All that is wanted is a word-for-word copy of the data from its first line to the line containing "[perturbation theory (r2SCAN)]", both included.

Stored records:
..............................
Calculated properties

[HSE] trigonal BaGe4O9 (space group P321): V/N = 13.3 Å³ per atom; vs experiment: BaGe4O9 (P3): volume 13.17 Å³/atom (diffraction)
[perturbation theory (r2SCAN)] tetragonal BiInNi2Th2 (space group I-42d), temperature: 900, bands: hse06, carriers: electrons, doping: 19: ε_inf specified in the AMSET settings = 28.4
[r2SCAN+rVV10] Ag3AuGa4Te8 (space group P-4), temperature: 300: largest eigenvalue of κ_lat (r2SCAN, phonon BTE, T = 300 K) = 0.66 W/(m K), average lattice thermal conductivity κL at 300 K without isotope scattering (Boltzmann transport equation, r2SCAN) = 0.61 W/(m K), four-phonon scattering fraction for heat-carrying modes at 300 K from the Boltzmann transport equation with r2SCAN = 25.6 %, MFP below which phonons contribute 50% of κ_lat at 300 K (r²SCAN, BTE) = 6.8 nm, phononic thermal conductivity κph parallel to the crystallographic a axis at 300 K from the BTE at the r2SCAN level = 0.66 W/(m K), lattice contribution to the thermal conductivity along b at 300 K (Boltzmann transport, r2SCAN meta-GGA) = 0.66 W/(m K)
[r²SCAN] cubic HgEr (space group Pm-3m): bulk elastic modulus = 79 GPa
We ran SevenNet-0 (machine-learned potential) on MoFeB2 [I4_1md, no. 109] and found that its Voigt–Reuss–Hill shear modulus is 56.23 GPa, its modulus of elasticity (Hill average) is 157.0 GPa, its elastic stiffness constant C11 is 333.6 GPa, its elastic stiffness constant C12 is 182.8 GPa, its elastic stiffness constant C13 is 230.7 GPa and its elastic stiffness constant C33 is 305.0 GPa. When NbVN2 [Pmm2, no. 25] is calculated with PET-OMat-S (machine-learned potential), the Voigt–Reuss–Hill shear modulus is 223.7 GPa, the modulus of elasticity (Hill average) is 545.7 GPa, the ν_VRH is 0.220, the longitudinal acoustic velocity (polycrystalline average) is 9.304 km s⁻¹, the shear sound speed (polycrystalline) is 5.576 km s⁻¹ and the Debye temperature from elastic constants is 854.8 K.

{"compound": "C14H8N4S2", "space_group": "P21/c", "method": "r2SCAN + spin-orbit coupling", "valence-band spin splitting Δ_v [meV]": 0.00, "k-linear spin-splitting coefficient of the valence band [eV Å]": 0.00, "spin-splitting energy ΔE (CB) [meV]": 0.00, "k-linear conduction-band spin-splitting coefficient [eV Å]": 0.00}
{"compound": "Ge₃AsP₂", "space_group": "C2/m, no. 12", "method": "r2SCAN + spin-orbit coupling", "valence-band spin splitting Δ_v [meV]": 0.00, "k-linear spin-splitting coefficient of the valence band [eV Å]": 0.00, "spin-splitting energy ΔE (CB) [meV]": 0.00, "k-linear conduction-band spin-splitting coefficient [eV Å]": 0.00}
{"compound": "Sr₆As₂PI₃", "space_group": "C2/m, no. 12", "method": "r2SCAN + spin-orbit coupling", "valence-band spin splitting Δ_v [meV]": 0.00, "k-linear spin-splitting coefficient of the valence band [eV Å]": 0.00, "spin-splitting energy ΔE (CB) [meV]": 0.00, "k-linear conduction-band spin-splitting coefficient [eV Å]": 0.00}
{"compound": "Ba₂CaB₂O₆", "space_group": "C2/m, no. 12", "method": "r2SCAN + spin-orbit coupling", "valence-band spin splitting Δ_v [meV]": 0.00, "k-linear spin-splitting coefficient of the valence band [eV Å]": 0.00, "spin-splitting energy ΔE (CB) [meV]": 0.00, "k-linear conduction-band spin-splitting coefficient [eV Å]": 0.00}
..............................
RESULT FOR THIS EXERCISE
Calculated properties

[HSE] trigonal BaGe4O9 (space group P321): V/N = 13.3 Å³ per atom; vs experiment: BaGe4O9 (P3): volume 13.17 Å³/atom (diffraction)
[perturbation theory (r2SCAN)] tetragonal BiInNi2Th2 (space group I-42d), temperature: 900, bands: hse06, carriers: electrons, doping: 19: ε_inf specified in the AMSET settings = 28.4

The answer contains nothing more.